2099.7	:-)	COMICS::CORNEJ	What's an Architect?	`Thu Jun 05 1997 07:45`	5
	Ooops! Sorry about that. It is what comes from doing what I wrote in .4 too often that day myself:-) Jc
2099.8	ScSi fail over for less than 1-minute	EPS::NGUYEN	Without fools there would be no wisdom.	`Thu Jun 05 1997 09:29`	23
	Hello there, Thank you very much for discussion on the case. What .6 have written is precisely what I mean. Since the ASE already discovered that there is a failure in the SCSI, it won't hurt it to "cd" in the directory (after all, what that be is an empty bucket to mount the shared disk). It only doesn't work as .5 suggested in the normal condition. Well, after some more extensively testing, I've found out that the system will fail over if any "IO" action is quick enough (I mean within less than 2 minutes or so) around the SCSI failure time. The longer the time, the more difficult it is for the system to do anything. I mean again is that after "1" minute, one should expect that the system would hang. However, I believe that if our customers buy our product, they would expect that it would work unless it's stating otherwise.

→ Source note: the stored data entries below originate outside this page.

{"compound": "removal of one bromine atom from an isolated BFBr2 molecule to leave BFBr", "method": "CCSD(T)//ωB97X-D3(BJ)", "remark": "not checked against measurements", "bond strength (BDE, 0 K) [eV]": 4.27}
{"compound": "Ru (0001), bare", "system": "reaction MoO2Cl2 → MoO2Cl* + Cl* at a full inhibitor layer of bis(dimethylamino)dimethylsilane (bound by SiMe2(NMe2)2 → SiC6H17N2* + ½ H2; 1.9 per nm²), less one molecule per cell,, 1.57 nm² of surface per supercell", "method": "optB88-vdW//r2SCAN+rVV10", "remark": "not checked against measurements", "reaction energy before product desorption, relative to the separated reactants [eV]": -3.76}
{"compound": "low quartz (SiO2)", "system": "defect pair of a Hf substitutional on Si and the H interstitial (Hf_Si–H_i), charge 0, spin 1/2, about C1 symmetry, nucleus: O with 1 Si at 1.60 Å and 1 Hf at 1.93 Å, 2.43 Å from the atom with the most spin", "method": "DD-PBE0 on HSE06 geometries", "remark": "this charge is never the stable one", "isotropic ¹⁷O HFCC [MHz]": -11.0, "¹⁷O dipolar hyperfine coupling T (A∥ = a_iso + 2T) [MHz]": -6.81, "¹⁷O quadrupolar coupling constant CQ [MHz]": -2.91, "atomic spin population (Voronoi partitioning) [electrons]": 0.035}
{"compound": "amorphous InGaZnO_x (In/Ga/Zn molar ratio 2/1/1)", "system": "O atom (bonded to 3 In at 2.07 to 2.12 Å), pristine, quenched model 3", "method": "LAK on r2SCAN geometries", "remark": "such values missed their lab check; a learned potential made the glass", "¹⁷O quadrupolar coupling constant C_Q [MHz]": 2.52}
{"compound": "a 5-atom W cluster on bare AlN(10-10)", "system": "unreacted with the surface", "method": "r2SCAN+rVV10", "remark": "this method missed its lab check; a larger cell may hold a lower, longer shape", "energy of the heaped or upright form less the flat-lying form [eV]": 0.54}
{"compound": "an isolated pair of neutral Cu and Hf atoms", "system": "lowest electronic state found, spin-unrestricted", "method": "scalar-relativistic MP2", "remark": "less sure, as one determinant describes the pair poorly; unlike r2SCAN's", "difference between the numbers of majority- and minority-spin electrons at 2 Å": 3}
{"compound": "a free-standing (110) film of 6 cation layers cut from tetragonal (P42/nmc) ZrO2", "system": "indexed on a 3.6 × 3.6 × 5.2 Å cell, at +1.5% biaxial strain, bare, held to its symmetry", "method": "one-shot HSE06 on r2SCAN+rVV10 orbitals and geometries", "remark": "not checked against measurements; keeps its phase only while its symmetry is held; the k-mesh can miss a band edge", "bulk-referenced electron affinity (average of the two surfaces) [eV]": 2.91}
{"compound": "bare Mo(110)", "system": "one impact of a neutral 25 eV Ar atom, incident along the normal, on a line that passes 0.87 Å from Mo at the top and 0.84 Å from Mo 2.1 Å below the top, slab at 0 K", "method": "r2SCAN molecular dynamics", "remark": "not checked against measurements; one trajectory, not a mean", "final number of broken substrate bonds": 0.00}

Computed values

DFT (r2SCAN) run on RaPb2 (space group P-3m1) finished: net spin moment = 0.00 μB per atom
DFT (r2SCAN) run on Sc4SbTeBr4 (space group P2/m) finished: net spin moment = 0.00 μB per atom
DFT (r2SCAN) run on Bi3Rh3O11 (space group P-1) (remark: the magnetic order is undecided) finished: net spin moment = 0.12 μB per atom
DFT (r2SCAN) run on Pr2ZnSb4 (space group P-4m2) (remark: 4f moments left out) finished: net spin moment = 0.00 μB per atom
r2SCAN+rVV10 run on Mg2AlN2 (space group P-3m1) finished: net spin moment = 0.00 μB per atom
DFT (r2SCAN) run on GeSi5 (space group Pbam) finished: net spin moment = 0.00 μB per atom
DFT (PBEsol) run on Nb2ON2F (space group Cmmm) finished: net spin moment = 0.00 μB per atom
DFT (r2SCAN) run on wolframite-type GaTaO4 (space group P2/c) finished: net spin moment = 0.00 μB per atom
DFT (r2SCAN) run on Na2Cd3SnO6 (space group Fddd) finished: net spin moment = 0.00 μB per atom
DFT (r2SCAN) run on PmPd7H2 (space group Fm-3m) (remark: 4f moments left out) finished: net spin moment = 0.00 μB per atom
DFT (r2SCAN) run on MgPt6Al (space group Fm-3m) finished: net spin moment = 0.00 μB per atom
r2SCANh run on Tl2CaTe2 (space group R-3m) finished: net spin moment = 0.00 μB per atom
DFT (r2SCAN) run on Li4Pd3As (space group I4/mmm) finished: net spin moment = 0.00 μB per atom
r2SCAN+rVV10 run on (NO)(AsF6) (space group Pa-3) finished: net spin moment = 0.00 μB per atom
DFT (r2SCAN) run on orthorhombic IrSi finished: net spin moment = 0.00 μB per atom
DFT (PBEsol) run on DyAs (space group Fm-3m) (remark: 4f moments left out) finished: net spin moment = 0.00 μB per atom
PBE0 run on AlB3O6 (space group P6_3/m) finished: net spin moment = 0.00 μB per atom
DFT (r2SCAN) run on NaGeB3 (space group Pa-3) finished: net spin moment = 0.00 μB per atom
DFT (r2SCAN) run on NiCo2S4 (space group Fd-3m) finished: net spin moment = 0.00 μB per atom
r2SCAN+rVV10 run on Na2Pd3PtSe6 (space group P-3m1) finished: net spin moment = 0.00 μB per atom
r2SCAN+rVV10 run on CaPtHf2O6 (space group Cmmm) finished: net spin moment = 0.00 μB per atom
DFT (r2SCAN) run on AlS (space group P6_3/mmc) finished: net spin moment = 0.00 μB per atom
DFT (r2SCAN) run on Ta9Ru7 (space group Pm-3m) finished: net spin moment = 0.14 μB per atom
DFT (r2SCAN) run on NaBa4Sc2B8O18ICl2 (space group P4_2nm) finished: net spin moment = 0.00 μB per atom
DFT (r2SCAN) run on Cu4Zn (space group I4/m) finished: net spin moment = 0.00 μB per atom
r2SCAN+D4 run on ZrSe2 (space group R-3m) finished: net spin moment = 0.00 μB per atom
r2SCAN+rVV10 run on GeAs2Se3 (space group P4_12_12) finished: net spin moment = 0.00 μB per atom
HSE06+D3 run on Cs2KBi (space group P6_3/mmc) finished: net spin moment = 0.00 μB per atom
DFT (r2SCAN) run on Ti3BeB5 (space group Cmcm) (remark: the magnetic order is undecided) finished: net spin moment = 0.06 μB per atom
r2SCAN+U run on AlMoO3 (space group R3m) finished: net spin moment = 0.00 μB per atom
DFT (r2SCAN) run on Sc2Au3Sb3 (space group Imm2) finished: net spin moment = 0.00 μB per atom
r2SCAN+rVV10 run on Ir4Ge5Te3 (space group P1) finished: net spin moment = 0.00 μB per atom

What if the SCSI fails at night or sometime when there are not many IO trafics? Any suggestions from the product team? Gina Nguyen
2099.9		KITCHE::schott	Eric R. Schott USG Product Management	`Thu Jun 05 1997 13:15`	9
	Hi If you have behavior that you think is incorrect (or different between releases), I suggest you file a QAR or CLD/IPMT. The system should not hang...so I think this is a serious problem. I think to get the attention this deserves, you should escalate as required by your customer.